Fair Use And Software Interoperability
Fair use is the allowed copying of copyrighted materials and is decided by four factors that are set out in the Copyright Act at 17 USC § 107, which include:
- the purpose and character of the use, including whether such use is of a commercial nature or is for nonprofit educational purposes;
- the nature of the copyrighted work;
- the amount and substantiality of the portion used in relation to the copyrighted work as a whole; and
- the effect of the use upon the potential market for or value of the copyrighted work.
The Court found that each of the factors favored Google and that overall, Google’s use of the API was transformative, because it helped to create a new work (in the form of the Android software) that was not a logical extension of the original Java software. Additionally, Google’s copying was necessary for programmers to make use of the Java API system.

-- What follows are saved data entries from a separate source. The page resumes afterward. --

A machine-learned model estimated all of the following values to approximate the stated functional; they are not calculations or measurements. Some random noise has been added.

If ML-predicted r2SCAN+rVV10 is used for S-ended 211 MAX-type Ti2SC(0001) coated with Pd(111), with 11.3 atoms of B per square nanometre at the boundary (remark: this method has passed no lab check, and failed one on pairs that react), the resulting relaxed work of separation is 2.1 J/m².
Evaluating the best-site segregation energy (interface minus semiconductor interior) for the N_i defect where Gd3Si5 meets Si(110) (remark: an idealized interface) with ML-predicted r2SCAN gives -3.1 eV.
Turning to the P_Si substitutional defect at the interface that Si(111) forms with Mo3Si (remark: an idealized interface), the ML-predicted r2SCAN interface segregation energy amounts to -0.50 eV.
For orthorhombic perovskite-type LaScO3(001) coated with Ag(111), with N at an areal density of 5.7 nm^-2 at the boundary (remark: not checked against measurements), the ML-predicted r2SCAN work of separation (relaxed, with the impurity staying on whichever surface gives the lower energy) is 0.7 J/m2.
Property: work of separation (relaxed, with the impurity staying on whichever surface gives the lower energy); system: the interface between Au(111) and lithium niobate-type LiTaO3(10-10) containing S at 4.3 atoms per nm² (remark: this method failed a lab check: a work of adhesion's change between two substrates); ML-predicted r2SCAN+rVV10 value: 0.44 J/m².
What does ML-predicted r2SCAN give for the relaxed adhesion energy (work per area to split the interface, minimized over which surface keeps the impurity) of a film of Tl(0001) on LiTaO3(10-10) (lithium niobate structure) with an amount of F equivalent to 1.56 ML at the interface (remark: not checked against measurements)? 0.7 J/m2.
For Sn(100) on MoB(110) (α-MoB structure) with a sheet density of 5.4e14 Cl atoms per cm² between them (remark: not checked against measurements), ML-predicted r2SCAN gives the impurity-modified work of separation as about 0.4 J/m2.
With the ML-predicted r2SCAN+rVV10 functional, the relaxed work of separation (cost per unit area of detaching the film, with the impurity on the more favourable face) for corundum-type Al2O3(01-12) coated with Ir(111), with Cl at a dose of 6.2e14 cm^-2 at the boundary (remark: this method failed a lab check: a work of adhesion's change between two substrates) works out to 0.7 J/m².
We report the ML-predicted HSE06 incremental binding energy (separate cluster and interstitial minus the combined complex, all neutral) for the vacancy-centred Sn4V cluster in Ge with N at an interstitial site attached as 3.1 eV.
For the nearest-neighbour pair of a vacancy on the S sublattice and substitutional Ru on the Mo site in monolayer MoS2, the binding energy (neutral pair relative to its separate neutral parts, positive if bound) expected from ML-predicted HSE06 is 1.86 eV.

“API is inseparably bound to those task-implementing lines. Its purpose is to call them up. … Google copied those lines not because of their creativity, their beauty, or even (in a sense) because of their purpose. It copied them because programmers had already learned to work with the Sun Java API’s system, and it would have been difficult, perhaps prohibitively so, to attract programmers to build its Android smartphone system without them.”
Overall, many technology observers are relieved by the Court’s holding because it seems to give blessing to the way software is actually developed. Had the case gone for Oracle, it is possible that there would be substantially more litigation over reverse engineering and interoperability problems. However, it is not clear how broadly this decision could be applied to other situations. While the law undoubtedly is now more favorable to reimplementing code, it is also still difficult to know exactly what uses will be permitted as fair.